Take a look at the people who comprise your church and you will find many who can be labeled a servant. Beginning with the early churches many had to disband due to low attendance. Praise God for other small groups of families who took a leap of faith and built a house of worship. Through the years people have been saved or their faith strengthened because of Bible-believing churches. The musically talented who bring praise music each Sunday can be referred to as servants; a phrase from a song can draw the wayward Christian back to Jesus.

There are servants who continue the mission of the church by bringing the Gospel to children in Sunday school and to the youth on Wednesday nights. Church officers make decisions concerning the life of the church; others support and pray for missionaries and the idea people who plan spiritual activities. The church family comes together to hear the pastor’s message and to pray over the concerns of others. Jesus is changing lives in response to those prayers; words of encouragement linger in a person’s aching heart.

In any congregation there are behind-the-scenes servants in charge of remembering birthdays, keeping finances balanced, cleaning the church, answering phones and typing bulletins.  Many help with washing dishes, visiting nursing homes, bringing a meal or shaking a hand welcoming visitors. The nursery moms keep babies feeling loved and safe; handy men maintain the church building and lawn. Others drive the elderly to church so they can continue to worship.

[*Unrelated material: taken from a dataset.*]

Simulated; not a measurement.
{"formula": "Pd8Cu2Ga", "space_group": "C2/m", "property": "relaxed structure and formation energy", "method": {"name": "r²SCAN", "program": "dft", "known_error": "On alloys and other crystals with few anions or none in our tests, it missed measured formation enthalpies by 0.05 eV per atom and volumes by 1.5% on average. Its competing phases and elements may have used any of our builds. Put on one zero, their energies agreed within 0.13 meV per atom in nine of ten, but about one magnetic run in fifty ended in another state."}, "notes": ["A learned potential took the relaxation's first steps, and DFT finished it. No distortion of lower symmetry was looked for, except any that an order of spins or orbitals brings, so the crystal may be unstable against one.", "The hull is built from a list of measured and predicted phases of these elements, in the same method. Most of those were relaxed by a learned potential and then loosely by DFT, which in a few left the potential's cell as it was.", "In our tests the cohesive energies of 22 transition metals missed by 0.4 eV per atom on average, and a compound carries its elements' errors in proportion.", "The states at the Fermi level are averaged over about 0.1 eV.", "A label such as Pd1 counts that element's sites, in the structure's order.", "The formation energy is relative to fcc Pd (ferromagnetic in r²SCAN, unlike the real metal; the moments lower that metal by about 10 meV per Pd atom), fcc Cu and α-Ga.", "Our list of phases has no other structure of this formula, so none was compared."], "values": {"formation_energy_eV_per_atom": -0.218, "energy_above_hull_meV_per_atom": 25, "cohesive_energy_eV_per_atom": 4.17, "band_gap_eV": 0.0, "states_at_fermi_level_per_eV_per_atom": 0.85, "unenhanced_sommerfeld_coefficient_mJ_per_K2_per_mol_of_atoms": 2.0, "density_g_per_cm3": 11.11, "volume_Å3_per_atom": 14.24, "magnetic_order": "none", "dimensions_of_bonding": 3, "is_polar": false, "nearest_neighbours_Å": {"Pd–Cu": 2.62, "Pd–Ga": 2.65}, "neighbours": {"Pd1": "3 Cu (1 at 2.65 and 2 at 2.67 Å), 8 Pd at 2.71 to 2.83 Å and 1 Ga at 2.71 Å [cuboctahedron]", "Pd2": "1 Ga at 2.65 Å, 3 Cu (1 at 2.67 and 2 at 2.78 Å) and 8 Pd at 2.70 to 2.74 Å [cuboctahedron]", "Pd3": "3 Cu (1 at 2.62 and 2 at 2.67 Å), 7 Pd at 2.71 to 2.75 Å and 2 Ga at 2.77 Å [cuboctahedron]", "Pd4": "1 Cu at 2.69 Å, 9 Pd at 2.70 to 2.80 Å and 2 Ga at 2.73 Å [cuboctahedron]", "Cu": "10 Pd at 2.62 to 2.78 Å and 2 Cu at 2.77 Å [cuboctahedron]", "Ga": "12 Pd at 2.65 to 2.77 Å [cuboctahedron]"}, "shortest_distances_of_other_pairs_Å": {"Cu–Ga": 3.77, "Ga–Ga": 3.92}, "lowest_mixture_of_other_formulas": [{"formula": "Pd6Cu2Ga", "space_group": "Fmmm", "share_of_atoms": 0.818, "formation_energy_eV_per_atom": -0.297, "structure_is_from": "Alexandria"}, {"formula": "Pd", "share_of_atoms": 0.182}], "energy_above_that_mixture_meV_per_atom": 25}, "structure": {"cell": {"a": 13.682, "b": 3.916, "c": 6.098, "beta": 106.48}, "sites": [["Pd", "4i", 0.0956, 0, 0.4543], ["Pd", "4i", 0.18, 0, 0.9155], ["Pd", "4i", 0.3586, 0, 0.8066], ["Pd", "4i", 0.4543, 0, 0.2679], ["Cu", "4i", 0.274, 0, 0.363], ["Ga", "2a", 0, 0, 0]], "relaxed_in": "r²SCAN", "before_relaxation": {"source": "a calculated one from the Alexandria database", "space_group": "C2/m", "cell": {"a": 13.872, "b": 3.965, "c": 6.15, "beta": 106.12}, "sites": [["Pd", "4i", 0.0954, 0, 0.4544], ["Pd", "4i", 0.1799, 0, 0.915], ["Pd", "4i", 0.3586, 0, 0.807], ["Pd", "4i", 0.4547, 0, 0.2676], ["Cu", "4i", 0.2741, 0, 0.3626], ["Ga", "2a", 0, 0, 0]]}}, "notes_on_the_results": {"notes": ["The relaxed crystal is itself among the listed phases, one from Alexandria.", "No lower state came from starting with parallel or opposed spins."]}, "run_times": {"relaxation_and_ground_state": ["The learned potential PET-MAD, first guess at the structure, which DFT may not use (11 atoms): 13 s on 4 vCPUs (Intel Xeon).", "r²SCAN single point, 2 runs (11 atoms): 13 s (225 k-points, light settings) and 18 s (72 k-points, spin-polarised) on 4 vCPUs (AMD EPYC).", "r²SCAN single point, 12 runs (11 atoms): from 8 s (225 k-points, spin-polarised, light settings) to 17 s (600 k-points) on 16 vCPUs (AMD EPYC), summing to 2.4 min.", "r²SCAN relaxation, 2 runs (11 atoms): 17 s (240 k-points, 7 steps) and 19 s (600 k-points, 5 steps) on 16 vCPUs (AMD EPYC).", "r²SCAN single point with band energies (11 atoms, 336 k-points, bands at 404 k-points): 12 s on 16 vCPUs (AMD EPYC).", "Together these used 54 vCPU-minutes."]}}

These are thankless jobs but they are the back-bone of the church.  This is how the church survives and remains healthy because everyone works together for the glory of God.  Christ sees your selfless act of service and your faithfulness. “There are different kinds of spiritual gifts, but the same Spirit is the source of them all. There are different kinds of service, but we serve the same Lord. God works in different ways, but it is the same God who does the work in all of us,” I Corinthians 12:4-6.